I simplified it to this:
$$\lim_{n \to \infty} \frac{2(4 \cos(n) - 3n^2)}{(6n^3 + 5n \sin(n))}.$$
At this point I want to use the Sandwich Theorem on the Numerator and Denominator to evaluate the limit. 
I use the fact that $\lim_{n \to \infty} \frac{a}{b} = \frac{\lim_{n \to \infty} a}{\lim_{n \to \infty} b}$ when  $b\ne 0$. 
By the Sandwich Theorem both the Numerator and Denominator is $\infty$.
Hence the answer is 1. 
But if I calculate the limit whole without splitting it into two I get $\frac{3}{2}$. Which answer is correct? Please Help!
 A: You should revise your work. My advice is to apply the Sandwich Theorem in a different way.

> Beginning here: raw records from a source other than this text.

When an ordered alloy with Al substituting for 1 of 6 Ga atoms in GaN (gallium nitride) (P6_3mc) (wurtzite, charge-neutral Ga5AlN6 supercell, space group P31m, (10-10)[-12-10] shear, other stress components relaxed) is calculated with r²SCAN, the bond distance r_Al–N (bond with the largest elongation, shear strain 0%) is 1.888 angstrom, the bond distance r_Al–N (bond with the largest elongation, shear strain 1.4%) is 1.891 angstrom, the bond distance r_Al–N (bond with the largest elongation, shear strain 3.5%) is 1.896 angstrom, the bond distance r_Al–N (bond with the largest elongation, shear strain 7%) is 1.904 angstrom, the bond distance r_Al–N (bond with the largest elongation, shear strain 10.5%) is 1.912 angstrom and the bond distance r_Al–N (bond with the largest elongation, shear strain 14%) is 1.921 angstrom.
When AlN (P63mc) (wurtzite structure, under a constant hydrostatic pressure of 8 GPa, in tension along [2-1-10], other stresses relaxed, stress and strain counted from the hydrostatic state) is calculated with r²SCAN, the length of the most stretched Al–N bond at 0% tensile strain is 1.865 angstrom, the length of the most stretched Al–N bond at 1% tensile strain is 1.870 angstrom, the length of the most stretched Al–N bond at 2.5% tensile strain is 1.877 angstrom, the length of the most stretched Al–N bond at 5% tensile strain is 1.890 angstrom, the length of the most stretched Al–N bond at 7.5% tensile strain is 1.903 angstrom and the length of the most stretched Al–N bond at 10% tensile strain is 1.917 angstrom.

GGA-PBEsol gives the (11-20) surface of MgZn3Se3Te in R3m, No. 160 (film thickness 4.1 Å) an ionization potential (IP) of 5.8 eV.

HSE06 hybrid DFT predicts that a 2D sheet of ordered SnS1.5Te0.5 has an ionization potential (IP) of 6.5 eV.

GGA-PBEsol predicts that the (001) surface of beryllium diphosphide in P2_1/c, No. 14 (film thickness 10.3 Å) has an ionization potential (IP) of 5.3 eV.

TASK predicts that a 2D sheet of Bi4Sb2Se4Te5 in Cm, No. 8 (layer number N = 1) (remark: doubtful) has an ionization potential (IP) of 5.4 eV.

Calculated properties

When Zn3In2O6 (space group P21/m, No. 11) is calculated with r²SCAN, the formation energy is -1.69 eV per atom.
When CoGaS3 (space group P-3m1) is calculated with r2SCAN+rVV10, the shear modulus μ is 32 GPa and the modulus of elasticity is 79.3 GPa.
When CaZn(CO3)2 (space group P-4n2, No. 118) is calculated with r²SCAN, the V/N is 12.0 Å^3/atom.
When Ba3ScPt2Zn2O3 (space group P4/nmm, No. 129) is calculated with r²SCAN (remark: the magnetic order is undecided), the largest site-resolved magnetic moment is 0.04 μB, the saturation magnetic polarisation Js is 0.03 T and the abs((N_↑ − N_↓)/(N_↑ + N_↓)) at EF is 40 %.
When a (010)-oriented surface of CuInHfS3 (space group Cmcm, No. 63) is calculated with r2SCAN+rVV10, the γ_surf is 0.32 J/m2.
We ran r²SCAN on Tl2Pd2O7 (space group Fd-3m, No. 227) and found that its V/N is 11.8 Å^3/atom.
When Bi2Cd3OF10 (space group Pm) is calculated with r2SCAN+rVV10, the shear modulus μ is 32 GPa and the modulus of elasticity is 85 GPa.
We ran r2SCAN+U+rVV10 on GdAlTi15Ge15O48 (space group R3, No. 146) and found that its theoretical density is 4.28 g cm⁻³ and its energy relative to competing phases is 133 meV/atom.
When Lu6Zr13N20 (space group I4/m, No. 87) is calculated with r²SCAN, the shear modulus μ is 160 GPa and the modulus of elasticity is 389 GPa.
We ran r2SCAN+rVV10 on K3Y5Bi4Se2 (space group R-3m, No. 166) and found that its theoretical density is 5.13 g cm⁻³, its energy relative to competing phases is 26 meV/atom, its atomisation energy per atom is 4.08 eV per atom and its DOS at EF is 0.21 per eV per atom.
We ran r2SCAN+rVV10 on a (210)-oriented surface of LiSn2O3(OH)3 (space group Pmn21, No. 31) and found that its γ_surf is 1.16 J/m2.
When Ti16Ge8O47Se (space group P1) is calculated with HSE, the theoretical electronic band gap is 4.29 eV.
When BaSrYAlO5 (space group Ima2, No. 46) is calculated with PBE0, the theoretical electronic band gap is 6.39 eV.
When La on Sr's site in BaSrZrO4 (space group P-421m) is calculated with a hydrogen-like model (on r2SCAN's band mass) (remark: a hydrogen-like estimate), the dopant donor level below the CBM is 0.01 eV and the distance of the deepest charge transition level from the closer band edge is 0.01 eV.
When SrCaY2Sc4Ga2Si2S4 (space group P21/m, No. 11) is calculated with r²SCAN, the theoretical electronic band gap is 0.00 eV.
We ran r²SCAN on a neutral N vacancy in Co3VN4 (space group P-43m) (N-rich) and found that its energy of formation is 2.00 eV.
We ran r²SCAN on Mn4Rh3Pd2Hg3 (space group Pmmm, No. 47) and found that its area-weighted mean surface energy from the Wulff construction is 0.78 J/m2, its percentage of total facet area from the dominant form in the equilibrium morphology is 59 %, its degree of flatness of the equilibrium particle shape is 2.95, its elongation of the crystal's equilibrium form is 1, its degree of sphericity of the equilibrium crystal habit is 0.75 and its energy of formation for a particle 5 nanometres in size is -0.198 eV per atom.
We ran r2SCAN+rVV10 on BiMgSbO6 (space group P42nm, No. 102) and found that its formation energy is -1.73 eV per atom.
When a (211)-oriented surface of MgAl2Se4 (space group I-4, No. 82) is calculated with r2SCAN+rVV10, the γ_surf is 0.75 J/m2.
We ran r²SCAN on a (001)-oriented surface of Ta4Ni2Rh7Pt7 (space group P4/mmm, No. 123) and found that its γ_surf is 1.96 J/m2.
We ran r²SCAN on a (11-22)-oriented surface of CaPd2B (space group P6222, No. 180) and found that its γ_surf is 1.32 J/m2.
When Ni5Al4Si4 (space group P-43m, No. 215) is calculated with r²SCAN, the V/N is 12.9 Å^3/atom.
When the (150) surface of Sr2MnCu2N (space group Cmmm) is calculated with r²SCAN, the E_vac − EF is 2.83 eV.
We ran r²SCAN on indium(I) chloride (space group Cmcm, No. 63) and found that its V/N is 29.5 Å^3/atom. When InCl (P213) is measured, the volume is 29.56 Å³/atom (diffraction).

SiO2 on (001) silicon (model 2), Si atom (bonded to 1 H at 1.50 Å, 2 O at 1.64 Å and 1 Si at 2.28 Å; bonded to the added H; 0.4 Å into the amorphous SiO2 from the interface) at interstitial H (charge 0; spin moment 1 μB; 0.1 Å into the Si from the interface) in a stack | r2SCAN ΔSCF on HSE06 geometries (remark: atoms' shifts narrowly missed their lab check; one small model of the interface; the mean of any spin-split line; the frozen core made Si's shifts 12% too large in test molecules) | ΔBE (Si 2p, same atom, with defect minus without) -0.07 eV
Calculated properties

Pt2GeSi [Pmn21] by PBEsol => electronic density of states near the Fermi level (within about 0.4 eV) 0.258 states/eV per atom, modulus of rigidity (Hill average) 66.70 GPa, E_Hill 178.2 GPa, highest Γ-point phonon frequency of the simulation cell 389.9 cm-1, Poisson's ratio from the Hill-averaged bulk and shear moduli 0.336, longitudinal wave velocity of the polycrystalline aggregate 4.537 km s⁻¹
Co4Pt [I4/m] by PBEsol+SOC => electronic density of states near the Fermi level (within about 0.4 eV) 1.194 states/eV per atom, maximum local spin moment 1.686 μ_B, maximum on-site orbital magnetic moment (absolute value) 0.077 μ_B
Ta5W [Cmmm] by PBEsol => electronic density of states near the Fermi level (within about 0.4 eV) 1.107 states/eV per atom, highest Γ-point phonon frequency of the simulation cell 181.2 cm-1
Sn2Mo2SSe7 [P3m1] by r²SCAN => electronic density of states near the Fermi level (within about 0.4 eV) 0.216 states/eV per atom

CoIr (C2/m) | DFT (r2SCAN) | shortest Co–Co bond length: 2.56 Å | minimum Co–Ir interatomic distance: 2.58 Å
Cs2SrZn2Se4 (C2/m) | r²SCAN+rVV10 shifted to the HSE06 gap | RI at 589 nm (7° from the c axis): 2.25 | refractive index along the b axis at 589 nm: 2.31 | refractive index n for 589 nm light polarised nearly normal to the b–c plane: 2.32
Na$_{2}$GeO$_{2}$(OH)$_{2}$·5H$_{2}$O (No. 4) | hybrid DFT (HSE06) | computed electronic band gap: 6.11 eV
K2UTcO6 (Fm-3m) | DFT (r2SCAN) | energy offset ΔE to the next same-spin valence band: 0.50 eV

Note that the given limit can be written as
$$\lim_{n \to \infty}  \frac{n^2\cdot (\frac{4 \cos(n)}{n^2} - 3)\cdot n^5\cdot(2 - \frac{1}{n^2} + \frac{1}{n^5})}{n^3\cdot (6 + \frac{5\sin(n)}{n^2})\cdot n^4\cdot (1 + \frac{2}{n})^4}$$
Simplify the powers of $n$ and recall that, just by the Sandwich Theorem, if $a_n\to 0$ and $b_n$ is bounded then $\lim_{n\to \infty}(a_n\cdot b_n)=0$.
What is the final answer?
A: We have that
$$\frac{(-4 - 3n^2)(2n^5 - n^3 + 1)}{(6n^3 + 5n \sin(n))(n + 2)^4)}\le \frac{(4 \cos(n) - 3n^2)(2n^5 - n^3 + 1)}{(6n^3 + 5n \sin(n))(n + 2)^4)}\le \frac{(4  - 3n^2)(2n^5 - n^3 + 1)}{(6n^3 + 5n \sin(n))(n + 2)^4)}$$
and we can conclude by squeeze theorem since for both bounds
$$\frac{(\pm4  - 3n^2)(2n^5 - n^3 + 1)}{(6n^3 + 5n \sin(n))(n + 2)^4)}\sim \frac{-6n^7}{6n^7} = -1$$
as already noticed by RobertZ, in a simpler way, we can directly use the same argument for the original limit.